Volume: 6 (2025)

Editor

Julie Brice

Save the Trees: A Century of Olympic Infrastructure and Japan’s Increasingly Fragile Environment

Abstract

Japan has played a significant and pioneering role in the Olympic Movement for well over a century. Not only was it the first nation outside of Europe and North America to have a member on the International Olympic Committee, to send athletes to the Games, and to host both Summer and Winter Olympics, but it also played an important role in the so-called “greening” of the Olympic Games. From its planning to host the ultimately-cancelled 1940 Olympics to its hosting of the ultimately-postponed 2020 Olympics, Tokyo has been at the center of Japan’s complex and massive Olympic infrastructure projects.
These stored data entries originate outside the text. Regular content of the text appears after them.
Formula & Space group & Theory & Remark & Highest zone-center phonon frequency [cm⁻¹] \\
\hline
ordered GeSe$_{0.75}$S$_{0.25}$ & No. 2 & ML-r²SCAN+rVV10 & without LO-TO splitting & 291 \\
Nb$_4$Te$_8$V & No. 194 & ML-r²SCAN & without LO-TO splitting & 255 \\
B$_6$C$_6$Mg$_2$Sr & No. 100 & ML-r²SCANh & without LO-TO splitting & 1326 \\
Cu$_2$F$_6$Rh & No. 58 & ML-r²SCAN & without LO-TO splitting & 520 \\
Si(TeO3)2 & P21/c & ML-r²SCAN & without LO-TO splitting & 869 \\
Ag$_3$CsIr$_2$O$_6$ & No. 12 & ML-PBEsol+U & without LO-TO splitting & 629 \\
AgAl$_3$MgS$_6$ & No. 63 & ML-r²SCAN+rVV10 & without LO-TO splitting & 519 \\
BeCsCuS$_2$ & No. 67 & ML-r²SCAN & without LO-TO splitting & 607 \\
Ni$_2$O$_5$Se & No. 39 & ML-r²SCAN+rVV10 & without LO-TO splitting & 916 \\
NaBaAlO3 & C2/c & ML-r²SCAN & without LO-TO splitting & 812 \\
AsS$_2$SbSr$_5$ & No. 160 & ML-r²SCANh & without LO-TO splitting & 250 \\
Br$_4$K$_2$Pd & No. 123 & ML-r²SCAN+rVV10 & without LO-TO splitting & 243 \\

Machine-learning estimates (not calculations):

Compound & Symmetry & Functional & Elastic constant (C33) [GPa] \\
\hline
Cl5 Cs2 Pr1 & Pnma & ML-r²SCAN+rVV10 & 36 \\
Cl9 Mo3 Rb1 & P$\bar{3}$ & ML-r²SCAN+U & 31 \\
La$_3$Y$_2$Se$_4$S & Pmmm, #47 & ML-r²SCAN+rVV10 & 143 \\
Cu2NiGeS4 & C2 & ML-r²SCAN+rVV10 & 132 \\
MnPd$_3$Cu$_4$ & Immm, #71 & ML-r²SCAN & 211 \\
La6NiZn5 & Immm & ML-r²SCAN & 80 \\
ZnAg$_2$SnSe$_2$S$_2$ & C2/c, #15 & ML-r²SCAN & 72 \\
MnBi2Te6RuRh3 & P4/nmm & ML-r²SCAN+rVV10 & 144 \\
Hf1 O7 Ru1 Sr3 & I4mm & ML-r²SCAN & 269 \\
Co$_2$Ni & Pnma, #62 & ML-r²SCAN & 391 \\
FeTaPb$_3$ & P2$_1$/m, #11 & ML-r²SCAN+rVV10 & 73 \\
WMo$_2$GaB$_3$ & Cmcm, #63 & ML-r²SCAN & 482 \\
SmPt2As2 & I4/mmm & ML-r²SCAN & 198 \\
Ni$_3$Ge$_4$MoSe$_2$S$_{11}$ & P$\bar{6}$m2, #187 & ML-r²SCAN+rVV10 & 26 \\
La3CuAu & Cmcm & ML-r²SCAN & 71 \\
La$_4$NTe$_2$S & P2/m, #10 & ML-r²SCAN+rVV10 & 118 \\
Sc$_{10}$Sn$_3$Te$_3$ & P$\bar{6}$2m, #189 & ML-r²SCAN & 135 \\
Rb$_2$AuAsS$_4$ & P6$_3$, #173 & ML-r²SCAN+rVV10 & 30 \\
RhP2 & Cmmm & ML-r²SCAN & 391 \\
VMn$_8$Sn$_4$ & Pm, #6 & ML-r²SCAN & 128 \\
Tl$_3$Mo$_2$Br$_9$ & P6$_3$/mmc, #194 & ML-r²SCAN+U+rVV10 & 32 \\
Ti2Fe2IrPt & Fmm2 & ML-r²SCAN & 312 \\
Pd5Zn & Cmmm & ML-r²SCAN & 217 \\
Ti$_2$Ni$_5$Ga & I4/mmm, #139 & ML-r²SCAN & 247 \\
LaZr$_{12}$In$_3$ & P4/mmm, #123 & ML-r²SCAN & 130 \\
TaIrZn & Imm2, #44 & ML-r²SCAN & 369 \\
BaScHo & C2/m, #12 & ML-r²SCAN+rVV10 & 41 \\
Sr$_4$BiSbO$_8$ & Cmmm, #65 & ML-r²SCAN+U & 207 \\
Zr5Co6Zn & Immm & ML-r²SCAN & 236 \\
Sr$_3$ScNb$_2$Br$_9$ & P$\bar{3}$m1, #164 & ML-r²SCAN & 46 \\
Hf$_6$CrGa$_2$ & P$\bar{6}$2m, #189 & ML-r²SCAN & 150 \\
Zr$_3$Mn$_2$Pd & P4/mmm, #123 & ML-r²SCAN & 132 \\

| Crystal | Method | Remark | Electron barrier from the first layer into the second [eV] |
|---|---|---|---|
| NaTaO3/AgSbO3 on NdGaO3(001) | an ML model of a dielectric-dependent hybrid + SOC | this method failed a lab check | -2.45 |
| junction between β-In$_{0.25}$Ga$_{1.75}$O$_{3}$ and β-Al$_{1.25}$In$_{0.25}$Ga$_{0.5}$O$_{3}$ grown on β-AlGaO$_{3}$($\bar{2}$01) | an ML model of a dielectric-dependent hybrid + SOC | this method failed a lab check | 0.84 |
| YScO3/LaAlO3 on PbHfO3(001) | an ML model of a dielectric-dependent hybrid + SOC | this method failed a lab check | -1.13 |
| SrTiO3/CaZr0.5Sn0.5O3 on SrTiO3(001) | an ML model of a dielectric-dependent hybrid + SOC | this method failed a lab check | 2.48 |
| junction between BaHf$_{0.5}$Sn$_{0.5}$O$_{3}$ and Y$_{0.5}$Bi$_{0.5}$Sc$_{0.25}$Lu$_{0.75}$O$_{3}$ grown on SrSnO$_{3}$(001) | an ML model of a dielectric-dependent hybrid + SOC | this method failed a lab check | -0.89 |
| junction between Ba$_{0.5}$Pb$_{0.5}$HfO$_{3}$ and PbSnO$_{3}$ grown on La$_{0.5}$Y$_{0.5}$Ga$_{0.25}$Sc$_{0.75}$O$_{3}$(001) | an ML model of a dielectric-dependent hybrid + SOC | this method failed a lab check | -0.89 |
| junction between β-In$_{0.5}$Ga$_{1.5}$O$_{3}$ and β-Al$_{0.25}$Ga$_{1.75}$O$_{3}$ grown on β-Ga$_{2}$O$_{3}$(010) | an ML model of a dielectric-dependent hybrid + SOC | this method failed a lab check | 0.75 |
| CaZr0.5Hf0.5O3/PbSnO3 on PrScO3(001) | an ML model of a dielectric-dependent hybrid + SOC | this method failed a lab check | -2.32 |
| junction between SrGeO$_{3}$ and AgNb$_{0.75}$Sb$_{0.25}$O$_{3}$ grown on SrTiO$_{3}$(001) | an ML model of a dielectric-dependent hybrid + SOC | this method failed a lab check | 0.76 |
| junction between β-Al$_{0.75}$Ga$_{1.25}$O$_{3}$ and β-In$_{0.25}$Ga$_{1.75}$O$_{3}$ grown on β-Sc$_{2}$O$_{3}$($\bar{2}$01) | an ML model of a dielectric-dependent hybrid + SOC | this method failed a lab check | -0.70 |
| β-Al1.5Ga0.5O3/β-Al0.75In0.5Ga0.75O3 on β-Al1.25In0.25Ga0.5O3(001) | an ML model of a dielectric-dependent hybrid + SOC | this method failed a lab check | -1.32 |
| junction between Ba$_{0.5}$Pb$_{0.5}$Zr$_{0.5}$Sn$_{0.5}$O$_{3}$ and AgSbO$_{3}$ grown on PbTiO$_{3}$(001) | an ML model of a dielectric-dependent hybrid + SOC | this method failed a lab check | -3.17 |
| junction between β-Al$_{0.5}$Ga$_{1.5}$O$_{3}$ and β-Sc$_{1.5}$Ga$_{0.5}$O$_{3}$ grown on β-In$_{0.5}$Ga$_{1.5}$O$_{3}$($\bar{2}$01) | an ML model of a dielectric-dependent hybrid + SOC | this method failed a lab check | 1.09 |
| Ca0.5Pb0.5HfO3/AgTaO3 on SrTiO3(001) | an ML model of a dielectric-dependent hybrid + SOC | this method failed a lab check | -1.65 |
| junction between AgNbO$_{3}$ and PbZrO$_{3}$ grown on LaGaO$_{3}$(001) | an ML model of a dielectric-dependent hybrid + SOC | this method failed a lab check | 1.18 |
| junction between SrHfO$_{3}$ and LaGa$_{0.5}$In$_{0.5}$O$_{3}$ grown on PrScO$_{3}$(001) | an ML model of a dielectric-dependent hybrid + SOC | this method failed a lab check | -0.67 |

Learned estimates of DFT results for real and hypothetical materials

ML-r2SCAN with HSE06's shift predicts that a-Hf–Al–Zr–O–N (15.5 at.% Hf, 13.3 at.% Al, 8.1 at.% Zr, 54.9 at.% O and 8.2 at.% N) (remark: a learned potential made the glass; this method failed a lab check) has an estimated Tauc band gap of 4.2 eV.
# A fitted model's guesses for known or invented materials (not first-principles results)

ML-r²SCAN run on V4OGaC2 (P-3) finished: bulk modulus = 211 GPa
ML-r²SCAN run on Cu3Os/a-Al2O3 stack, interfacial oxygen 7 nm⁻² (remark: a learned potential made the glass; this method failed a lab check) finished: effective work function = 5.66 eV
ML-HSE06 run on amorphous S71Ti19Al10 oxynitride with 19% N (remark: a learned potential made the glass) finished: predicted gap with tail states = 3.18 eV
ML-r2SCAN+rVV10 run on P3_121 GaAsO4(01-12) deposited on R3c LiNbO3(11-20) (remark: this method failed a lab check) finished: work of separation = 1.59 J/m²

The economic and environmental costs of these projects have drawn increasing scrutiny over the past century, and this scrutiny has helped shape present-day attitudes towards large-scale sports development projects. This article looks at Olympic-related projects in Japan, with a focus on Tokyo, over the past century and connects these projects to contemporary debates over sports development projects in the world’s largest city – a city with precious little green space that is acutely feeling the effects of climate change. I argue that debates and discourse surrounding Tokyo 2020 highlighted a decline in the Japanese public’s eagerness over massive sports development projects, and the first-ever Olympic postponement offered a unique and prolonged opportunity to reflect on the many costs of hosting the event. While the focus of this paper is Japan, the questions it raises about the increasingly tense relationship between the Olympics and the natural environment are universal.